## The problem
The entire listing below needs to be transcribed word for word.

## Data
+++
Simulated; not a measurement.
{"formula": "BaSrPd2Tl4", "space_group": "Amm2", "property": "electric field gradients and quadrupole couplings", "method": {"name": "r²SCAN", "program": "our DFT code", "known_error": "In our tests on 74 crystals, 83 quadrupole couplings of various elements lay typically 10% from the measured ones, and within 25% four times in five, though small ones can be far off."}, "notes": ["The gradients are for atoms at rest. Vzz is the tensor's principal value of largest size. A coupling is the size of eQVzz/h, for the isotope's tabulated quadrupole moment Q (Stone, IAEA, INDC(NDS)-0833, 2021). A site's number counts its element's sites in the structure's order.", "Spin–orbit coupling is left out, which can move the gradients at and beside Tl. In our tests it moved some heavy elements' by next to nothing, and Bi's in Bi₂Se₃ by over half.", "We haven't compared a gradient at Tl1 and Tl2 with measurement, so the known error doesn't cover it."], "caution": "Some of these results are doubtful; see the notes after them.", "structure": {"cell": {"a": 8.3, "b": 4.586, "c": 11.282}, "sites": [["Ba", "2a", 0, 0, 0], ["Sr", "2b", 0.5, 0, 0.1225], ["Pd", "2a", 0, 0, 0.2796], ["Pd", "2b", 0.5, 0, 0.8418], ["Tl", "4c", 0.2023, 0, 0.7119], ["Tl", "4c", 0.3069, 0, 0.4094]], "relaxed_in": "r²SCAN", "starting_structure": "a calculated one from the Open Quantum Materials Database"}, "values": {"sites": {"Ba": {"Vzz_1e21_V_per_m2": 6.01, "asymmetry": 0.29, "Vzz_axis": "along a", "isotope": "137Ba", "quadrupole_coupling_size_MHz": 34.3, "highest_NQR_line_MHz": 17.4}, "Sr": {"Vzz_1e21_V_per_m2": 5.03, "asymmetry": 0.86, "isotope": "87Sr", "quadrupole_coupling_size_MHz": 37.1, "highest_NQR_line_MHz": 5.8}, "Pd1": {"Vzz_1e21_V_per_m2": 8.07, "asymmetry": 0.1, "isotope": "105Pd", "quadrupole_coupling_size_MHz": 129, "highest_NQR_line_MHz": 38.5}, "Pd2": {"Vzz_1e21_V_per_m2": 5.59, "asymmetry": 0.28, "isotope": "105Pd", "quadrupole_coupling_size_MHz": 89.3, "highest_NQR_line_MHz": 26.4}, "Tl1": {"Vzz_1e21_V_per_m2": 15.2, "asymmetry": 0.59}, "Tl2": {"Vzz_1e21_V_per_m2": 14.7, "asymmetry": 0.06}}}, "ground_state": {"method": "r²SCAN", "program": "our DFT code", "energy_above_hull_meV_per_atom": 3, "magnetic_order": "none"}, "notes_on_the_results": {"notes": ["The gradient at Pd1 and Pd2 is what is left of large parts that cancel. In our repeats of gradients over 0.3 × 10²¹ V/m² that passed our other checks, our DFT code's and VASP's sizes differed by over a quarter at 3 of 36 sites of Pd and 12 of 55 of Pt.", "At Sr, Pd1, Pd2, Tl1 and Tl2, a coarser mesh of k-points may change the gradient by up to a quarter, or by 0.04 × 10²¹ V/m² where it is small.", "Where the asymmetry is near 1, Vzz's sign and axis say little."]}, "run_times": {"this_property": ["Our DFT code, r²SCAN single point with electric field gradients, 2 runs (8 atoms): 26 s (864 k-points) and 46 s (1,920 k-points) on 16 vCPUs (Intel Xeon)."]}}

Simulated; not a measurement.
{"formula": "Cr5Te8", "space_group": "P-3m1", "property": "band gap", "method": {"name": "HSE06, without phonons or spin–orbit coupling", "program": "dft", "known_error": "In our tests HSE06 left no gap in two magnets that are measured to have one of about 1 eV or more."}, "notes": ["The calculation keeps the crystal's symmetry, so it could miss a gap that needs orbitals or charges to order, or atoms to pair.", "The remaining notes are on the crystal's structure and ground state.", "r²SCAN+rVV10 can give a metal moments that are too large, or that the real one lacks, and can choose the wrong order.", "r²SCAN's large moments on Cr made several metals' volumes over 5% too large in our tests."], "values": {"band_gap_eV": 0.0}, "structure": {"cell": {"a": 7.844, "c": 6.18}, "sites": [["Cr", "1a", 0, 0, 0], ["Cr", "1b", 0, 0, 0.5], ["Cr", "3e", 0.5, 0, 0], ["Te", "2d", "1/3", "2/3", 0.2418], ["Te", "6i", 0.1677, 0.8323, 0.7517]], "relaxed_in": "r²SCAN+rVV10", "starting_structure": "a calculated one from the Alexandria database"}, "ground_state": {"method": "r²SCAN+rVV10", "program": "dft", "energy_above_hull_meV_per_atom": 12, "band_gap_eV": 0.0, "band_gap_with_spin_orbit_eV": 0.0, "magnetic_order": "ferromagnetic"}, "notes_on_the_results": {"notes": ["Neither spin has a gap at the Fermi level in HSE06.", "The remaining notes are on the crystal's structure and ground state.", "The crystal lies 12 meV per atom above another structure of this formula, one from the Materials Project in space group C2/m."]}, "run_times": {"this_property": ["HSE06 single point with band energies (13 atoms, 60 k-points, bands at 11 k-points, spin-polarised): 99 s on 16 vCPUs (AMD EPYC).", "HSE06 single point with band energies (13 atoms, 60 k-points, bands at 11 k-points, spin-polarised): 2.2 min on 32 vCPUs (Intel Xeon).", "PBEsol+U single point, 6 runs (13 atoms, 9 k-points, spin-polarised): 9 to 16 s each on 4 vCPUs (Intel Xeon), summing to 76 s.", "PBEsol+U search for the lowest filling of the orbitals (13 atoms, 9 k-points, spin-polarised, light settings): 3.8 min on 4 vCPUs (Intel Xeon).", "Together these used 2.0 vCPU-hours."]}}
+++
## Expected output
Simulated; not a measurement.
{"formula": "BaSrPd2Tl4", "space_group": "Amm2", "property": "electric field gradients and quadrupole couplings", "method": {"name": "r²SCAN", "program": "our DFT code", "known_error": "In our tests on 74 crystals, 83 quadrupole couplings of various elements lay typically 10% from the measured ones, and within 25% four times in five, though small ones can be far off."}, "notes": ["The gradients are for atoms at rest. Vzz is the tensor's principal value of largest size. A coupling is the size of eQVzz/h, for the isotope's tabulated quadrupole moment Q (Stone, IAEA, INDC(NDS)-0833, 2021). A site's number counts its element's sites in the structure's order.", "Spin–orbit coupling is left out, which can move the gradients at and beside Tl. In our tests it moved some heavy elements' by next to nothing, and Bi's in Bi₂Se₃ by over half.", "We haven't compared a gradient at Tl1 and Tl2 with measurement, so the known error doesn't cover it."], "caution": "Some of these results are doubtful; see the notes after them.", "structure": {"cell": {"a": 8.3, "b": 4.586, "c": 11.282}, "sites": [["Ba", "2a", 0, 0, 0], ["Sr", "2b", 0.5, 0, 0.1225], ["Pd", "2a", 0, 0, 0.2796], ["Pd", "2b", 0.5, 0, 0.8418], ["Tl", "4c", 0.2023, 0, 0.7119], ["Tl", "4c", 0.3069, 0, 0.4094]], "relaxed_in": "r²SCAN", "starting_structure": "a calculated one from the Open Quantum Materials Database"}, "values": {"sites": {"Ba": {"Vzz_1e21_V_per_m2": 6.01, "asymmetry": 0.29, "Vzz_axis": "along a", "isotope": "137Ba", "quadrupole_coupling_size_MHz": 34.3, "highest_NQR_line_MHz": 17.4}, "Sr": {"Vzz_1e21_V_per_m2": 5.03, "asymmetry": 0.86, "isotope": "87Sr", "quadrupole_coupling_size_MHz": 37.1, "highest_NQR_line_MHz": 5.8}, "Pd1": {"Vzz_1e21_V_per_m2": 8.07, "asymmetry": 0.1, "isotope": "105Pd", "quadrupole_coupling_size_MHz": 129, "highest_NQR_line_MHz": 38.5}, "Pd2": {"Vzz_1e21_V_per_m2": 5.59, "asymmetry": 0.28, "isotope": "105Pd", "quadrupole_coupling_size_MHz": 89.3, "highest_NQR_line_MHz": 26.4}, "Tl1": {"Vzz_1e21_V_per_m2": 15.2, "asymmetry": 0.59}, "Tl2": {"Vzz_1e21_V_per_m2": 14.7, "asymmetry": 0.06}}}, "ground_state": {"method": "r²SCAN", "program": "our DFT code", "energy_above_hull_meV_per_atom": 3, "magnetic_order": "none"}, "notes_on_the_results": {"notes": ["The gradient at Pd1 and Pd2 is what is left of large parts that cancel. In our repeats of gradients over 0.3 × 10²¹ V/m² that passed our other checks, our DFT code's and VASP's sizes differed by over a quarter at 3 of 36 sites of Pd and 12 of 55 of Pt.", "At Sr, Pd1, Pd2, Tl1 and Tl2, a coarser mesh of k-points may change the gradient by up to a quarter, or by 0.04 × 10²¹ V/m² where it is small.", "Where the asymmetry is near 1, Vzz's sign and axis say little."]}, "run_times": {"this_property": ["Our DFT code, r²SCAN single point with electric field gradients, 2 runs (8 atoms): 26 s (864 k-points) and 46 s (1,920 k-points) on 16 vCPUs (Intel Xeon)."]}}

Simulated; not a measurement.
{"formula": "Cr5Te8", "space_group": "P-3m1", "property": "band gap", "method": {"name": "HSE06, without phonons or spin–orbit coupling", "program": "dft", "known_error": "In our tests HSE06 left no gap in two magnets that are measured to have one of about 1 eV or more."}, "notes": ["The calculation keeps the crystal's symmetry, so it could miss a gap that needs orbitals or charges to order, or atoms to pair.", "The remaining notes are on the crystal's structure and ground state.", "r²SCAN+rVV10 can give a metal moments that are too large, or that the real one lacks, and can choose the wrong order.", "r²SCAN's large moments on Cr made several metals' volumes over 5% too large in our tests."], "values": {"band_gap_eV": 0.0}, "structure": {"cell": {"a": 7.844, "c": 6.18}, "sites": [["Cr", "1a", 0, 0, 0], ["Cr", "1b", 0, 0, 0.5], ["Cr", "3e", 0.5, 0, 0], ["Te", "2d", "1/3", "2/3", 0.2418], ["Te", "6i", 0.1677, 0.8323, 0.7517]], "relaxed_in": "r²SCAN+rVV10", "starting_structure": "a calculated one from the Alexandria database"}, "ground_state": {"method": "r²SCAN+rVV10", "program": "dft", "energy_above_hull_meV_per_atom": 12, "band_gap_eV": 0.0, "band_gap_with_spin_orbit_eV": 0.0, "magnetic_order": "ferromagnetic"}, "notes_on_the_results": {"notes": ["Neither spin has a gap at the Fermi level in HSE06.", "The remaining notes are on the crystal's structure and ground state.", "The crystal lies 12 meV per atom above another structure of this formula, one from the Materials Project in space group C2/m."]}, "run_times": {"this_property": ["HSE06 single point with band energies (13 atoms, 60 k-points, bands at 11 k-points, spin-polarised): 99 s on 16 vCPUs (AMD EPYC).", "HSE06 single point with band energies (13 atoms, 60 k-points, bands at 11 k-points, spin-polarised): 2.2 min on 32 vCPUs (Intel Xeon).", "PBEsol+U single point, 6 runs (13 atoms, 9 k-points, spin-polarised): 9 to 16 s each on 4 vCPUs (Intel Xeon), summing to 76 s.", "PBEsol+U search for the lowest filling of the orbitals (13 atoms, 9 k-points, spin-polarised, light settings): 3.8 min on 4 vCPUs (Intel Xeon).", "Together these used 2.0 vCPU-hours."]}}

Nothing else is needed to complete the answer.